Wednesday, February 22, 2006 by

There are few things as off-putting as the broadsheets squealing in delight at a TV show. If they’re not getting “naughty” thrills by slumming it with Footballers’ Wives, they’re talking in a wry Tim Dowling kinda way about Chantelle off of Celebrity Big Brother, or – as we saw at the end of last year – fearsomely stroking their chins in the general direction of BBC1′s Bleak House adaptation. Pungent throughout is the whiff that, hey, it’s just the telly, and we’re having a bit of fun here! How kooky of us is that? To be into a TV show?

Of course, it’s happening again with The Apprentice. The show’s press launch at the start of the month saw a bumper turnout of journos. Alongside the usual circuit stringers hoping to snaffle out a quote about Sir Alan Sugar’s fitness regimen, a whole Vision Express-style fleet of portentous glasses descended upon the Soho Hotel to pick up a free copy of the mogul’s Whizz Kid-style book on how to make it in business (there’s even space at the back for “your notes”), watch the first episode on a big screen, and engage in a “small argument” with the man himself. Even Radio Times was there.

It’s official. The Apprentice is the new “bit of fun” in town. But that doesn’t matter. Despite the accolades tumbling upon it, on the evidence of last night’s season-opener, the show remains as beautifully made, witty and – most importantly – bullish as ever, unaffected by its success.

All right, he may not be the most charismatic chap in the world, but the tanned Sir Alan is still vitally important as the man at centre of all things.
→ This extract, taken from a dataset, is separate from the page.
DFT results

1. FeNiCr2O8, sheet: SevenNet-0 (machine-learned potential) mixing enthalpy ΔH$_{mix}$ with respect to NiCrO$_{4}$ and FeCrO$_{4}$ in the same 2D structure 1.431 meV/atom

His utterings are a long way from Wildean, but it’s his coarseness, rampant ego and pathological belligerence that make him so magnetic. “How times can change. You seem to have gone from anchor to wanker!” he barks over the opening montage to one poor unfortunate (this year’s, “I’d have told you to piss off!”, surely?). “I just don’t know if you’re a bloody nutter!” he continues. “Quite honestly, I’d like to fire the bleedin’ three of you!” And then, at the end of tonight’s episode, “I got your card marked!” to the self-proclaimed “business bad boy” Syed.

Where his business reality show rivals Donald Trump and Richard Branson are all suave swagger and cricket sweaters on the shoulder, Sir Alan is aggro. A business bovver boy, to almost coin a phrase.

Tonight’s task saw this year’s 14 aspirant tycoons dispatched to Spitalfields market to stock up on fresh fruit, which they then had to sell for profit in their prospective boss’s old stomping ground of Hackney. While Ben led Invicta in the Queensbury rules of negotiating, the girls flung themselves around, self-confidently trading on their sexuality to blag as much over-ripe “toot” as possible. “Our strategy should be free, free, free,” declared Michelle as she realised the potential of the situation; befuddled stallholders handing over nearly-dead stock en masse.

While the debate about using femininity in business became the core talking point of the episode, what was shamefully overlooked was Velocity’s (“We have vision! We are exceptional! We are lasting! And we are outstanding in the city!”) misguided self-assurance in their own likeability. It’s one thing jiggling your melons, but their belief that their very presence is reason enough for punters to stump up freebies was surely the most distasteful thing of all. “Oh, you’re a star!”

As ever, the show is exquisitely compiled, fuggy shots of the City, radio chatter and cascading sky-scrapers giving it all a gritty, yet aspirational sheen. And there were those tiny, priceless moments: “Invicta”, “Invicta”, “Invicta”, “The A Team”; Syed declaring “let’s bring on the mind games,” before telling lawyer Karen she doesn’t look “a year above 30″; Ruth declaring, “I want to win because I’m a winner. I’m going to get the job with Sir Alan, end of … The girls are a lovely bunch of people – bar one” … with the camera then cutting to the effusive Jo.

And then there’s my favourite: Tuan and Alexa’s getting-to-know-you chat by the pool. “All in all a good bunch of people,” murmurs the financial adviser from Weston-Super-Mare. “Yeah, we’re going to have some fun. Work hard, play hard”. And then silence, with the pair raising their glasses in unison for a silent, uncomfortable drink before, in synchronicity, looking away for someone – anyone – else to talk to.

It’s absolutely beautiful stuff. Much better than we deserve, really.

And so Ben – pale, pleasant, puppy-dog Ben – was the first victim, following a spectacular savaging in the boardroom. To be honest, he’s better off out of it, as the monsters are gathering. Syed looks to have all the self-assurance and people skills of last year’s Paul Torrisi, while Jo is like Saira Khan on a sugar-rush. Ruth’s motivated by “money and recognition” and Paul can quite easily sell an apple for a fiver, with no recourse to snogging. He’ll go a long way for sure.

I love it that The Apprentice is back, and it’s not because I’m kooky. It’s just that it’s the best thing on TV. End of.